Consultant’s report calls
Hawaii gas market
‘disciplined competition’


By Tim Ruel
truel@starbulletin.com

A consultant's report used by Tesoro Petroleum Corp. to test the waters before it entered Hawaii in 1998 describes the state's retail gasoline market as being marked by "disciplined competition," a statement that drew controversy yesterday in the state's gas price-fixing lawsuit.

The confidential report, prepared for Tesoro by Andersen Consulting, was made public for the first time yesterday in the 3-year-old case, in which the state accuses Hawaii's major oil companies of conspiring to fix prices. The firms are seeking to dismiss the case through motions for summary judgment, saying the state does not have any evidence.

The Tesoro report was prepared in February 1997 by a former employee of BHP Hawaii Inc. who had left the firm to join Andersen Consulting, said Spencer Hosie, the state's lead attorney in the antitrust case. Tesoro entered Hawaii when it acquired BHP Hawaii in May 1998. Tesoro and BHP were originally named as defendants in the suit, but settled the case last year by paying the state $15 million.

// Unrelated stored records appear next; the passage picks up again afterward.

Relaxed structures: Sc5HfN5

Hydrostatic pressure was applied to Sc5HfN5. The atoms and the lattice relaxed at each pressure.

Sc5HfN5 (C2/m), relaxed in r2SCAN:
{"group": "C2/m", "cell": {"a": 10.117, "b": 4.5, "c": 6.38, "beta": 108.58}, "sites": [["Hf", "2c", 0, 0, 0.5], ["N", "2d", 0, 0.5, 0.5], ["N", "4i", 0.1641, 0, 0.3331], ["N", "4i", 0.1651, 0, 0.8318], ["Sc", "2a", 0, 0, 0], ["Sc", "4i", 0.1704, 0.5, 0.343], ["Sc", "4i", 0.1771, 0.5, 0.8305]]}

Sc5HfN5 (C2/m), relaxed in PBEsol:
{"group": "C2/m", "cell": {"a": 10.043, "b": 4.472, "c": 6.335, "beta": 108.55}, "sites": [["Hf", "2c", 0, 0, 0.5], ["N", "2d", 0, 0.5, 0.5], ["N", "4i", 0.1647, 0, 0.3328], ["N", "4i", 0.1654, 0, 0.8327], ["Sc", "2a", 0, 0, 0], ["Sc", "4i", 0.1705, 0.5, 0.3429], ["Sc", "4i", 0.1767, 0.5, 0.8304]]}

Sc5HfN5 (C2/m), relaxed in HSE06:
{"group": "C2/m", "cell": {"a": 10.093, "b": 4.491, "c": 6.368, "beta": 108.55}, "sites": [["Hf", "2c", 0, 0, 0.5], ["N", "2d", 0, 0.5, 0.5], ["N", "4i", 0.1646, 0, 0.3325], ["N", "4i", 0.1654, 0, 0.8328], ["Sc", "2a", 0, 0, 0], ["Sc", "4i", 0.1706, 0.5, 0.3434], ["Sc", "4i", 0.1769, 0.5, 0.8303]]}

Sc5HfN5 (C2/m), at 3 GPa, relaxed in r2SCAN:
{"group": "C2/m", "cell": {"a": 10.065, "b": 4.479, "c": 6.347, "beta": 108.57}, "sites": [["Hf", "2c", 0, 0, 0.5], ["N", "2d", 0, 0.5, 0.5], ["N", "4i", 0.1643, 0, 0.3329], ["N", "4i", 0.1652, 0, 0.8321], ["Sc", "2a", 0, 0, 0], ["Sc", "4i", 0.1702, 0.5, 0.3423], ["Sc", "4i", 0.1767, 0.5, 0.8307]]}

Sc5HfN5 (C2/m), at 3 GPa, relaxed in PBEsol:
{"group": "C2/m", "cell": {"a": 9.991, "b": 4.45, "c": 6.302, "beta": 108.55}, "sites": [["Hf", "2c", 0, 0, 0.5], ["N", "2d", 0, 0.5, 0.5], ["N", "4i", 0.1648, 0, 0.3327], ["N", "4i", 0.1655, 0, 0.8329], ["Sc", "2a", 0, 0, 0], ["Sc", "4i", 0.1702, 0.5, 0.3422], ["Sc", "4i", 0.1762, 0.5, 0.8306]]}

Sc5HfN5 (C2/m), at 3 GPa, relaxed in HSE06:
{"group": "C2/m", "cell": {"a": 10.042, "b": 4.469, "c": 6.336, "beta": 108.55}, "sites": [["Hf", "2c", 0, 0, 0.5], ["N", "2d", 0, 0.5, 0.5], ["N", "4i", 0.1647, 0, 0.3323], ["N", "4i", 0.1655, 0, 0.8331], ["Sc", "2a", 0, 0, 0], ["Sc", "4i", 0.1704, 0.5, 0.3427], ["Sc", "4i", 0.1765, 0.5, 0.8305]]}

Sc5HfN5 (C2/m), at 6 GPa, relaxed in r2SCAN:
{"group": "C2/m", "cell": {"a": 10.016, "b": 4.458, "c": 6.317, "beta": 108.57}, "sites": [["Hf", "2c", 0, 0, 0.5], ["N", "2d", 0, 0.5, 0.5], ["N", "4i", 0.1644, 0, 0.3328], ["N", "4i", 0.1653, 0, 0.8324], ["Sc", "2a", 0, 0, 0], ["Sc", "4i", 0.17, 0.5, 0.3417], ["Sc", "4i", 0.1762, 0.5, 0.8309]]}

Sc5HfN5 (C2/m), at 6 GPa, relaxed in PBEsol:
{"group": "C2/m", "cell": {"a": 9.943, "b": 4.43, "c": 6.272, "beta": 108.54}, "sites": [["Hf", "2c", 0, 0, 0.5], ["N", "2d", 0, 0.5, 0.5], ["N", "4i", 0.165, 0, 0.3325], ["N", "4i", 0.1657, 0, 0.8332], ["Sc", "2a", 0, 0, 0], ["Sc", "4i", 0.17, 0.5, 0.3416], ["Sc", "4i", 0.1758, 0.5, 0.8308]]}

Sc5HfN5 (C2/m), at 6 GPa, relaxed in HSE06:
{"group": "C2/m", "cell": {"a": 9.994, "b": 4.449, "c": 6.306, "beta": 108.55}, "sites": [["Hf", "2c", 0, 0, 0.5], ["N", "2d", 0, 0.5, 0.5], ["N", "4i", 0.1649, 0, 0.3322], ["N", "4i", 0.1656, 0, 0.8333], ["Sc", "2a", 0, 0, 0], ["Sc", "4i", 0.1703, 0.5, 0.3421], ["Sc", "4i", 0.176, 0.5, 0.8307]]}

Sc5HfN5 (C2/m), at 9 GPa, relaxed in r2SCAN:
{"group": "C2/m", "cell": {"a": 9.969, "b": 4.439, "c": 6.288, "beta": 108.57}, "sites": [["Hf", "2c", 0, 0, 0.5], ["N", "2d", 0, 0.5, 0.5], ["N", "4i", 0.1646, 0, 0.3327], ["N", "4i", 0.1654, 0, 0.8326], ["Sc", "2a", 0, 0, 0], ["Sc", "4i", 0.1698, 0.5, 0.3411], ["Sc", "4i", 0.1758, 0.5, 0.831]]}

Sc5HfN5 (C2/m), at 9 GPa, relaxed in PBEsol:
{"group": "C2/m", "cell": {"a": 9.897, "b": 4.411, "c": 6.244, "beta": 108.54}, "sites": [["Hf", "2c", 0, 0, 0.5], ["N", "2d", 0, 0.5, 0.5], ["N", "4i", 0.1652, 0, 0.3324], ["N", "4i", 0.1658, 0, 0.8335], ["Sc", "2a", 0, 0, 0], ["Sc", "4i", 0.1698, 0.5, 0.341], ["Sc", "4i", 0.1753, 0.5, 0.831]]}

Sc5HfN5 (C2/m), at 9 GPa, relaxed in HSE06:
{"group": "C2/m", "cell": {"a": 9.948, "b": 4.43, "c": 6.277, "beta": 108.54}, "sites": [["Hf", "2c", 0, 0, 0.5], ["N", "2d", 0, 0.5, 0.5], ["N", "4i", 0.165, 0, 0.332], ["N", "4i", 0.1657, 0, 0.8336], ["Sc", "2a", 0, 0, 0], ["Sc", "4i", 0.1701, 0.5, 0.3416], ["Sc", "4i", 0.1756, 0.5, 0.8309]]}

An attorney for defendant Chevron Corp. took strong exception to the Andersen Consulting report, saying the document is not worthy of going before a jury as evidence. For starters, the experts who prepared the report have not been questioned under oath, said Robert Mittelstaedt, a San Francisco attorney who represents Chevron.

The reference to "disciplined competition" doesn't mean anything was legally wrong, Mittelstaedt said. The report also contains a major flaw in one of its conclusions: that certain gas products were secretly exported from the state, he said. Rather, the materials were actually oil by-products that were used in Hawaii to make other products. "Whoever wrote this didn't know what he was doing," Mittelstaedt said.

The state and the oil companies closed their arguments yesterday afternoon after four days of testimony before senior U.S. District Judge Samuel King. It is not clear when King will issue a ruling on the motions. He discussed pushing the case's trial date back two months to April 15 from Feb. 5, but noted that the date won't be set until he rules on the motions.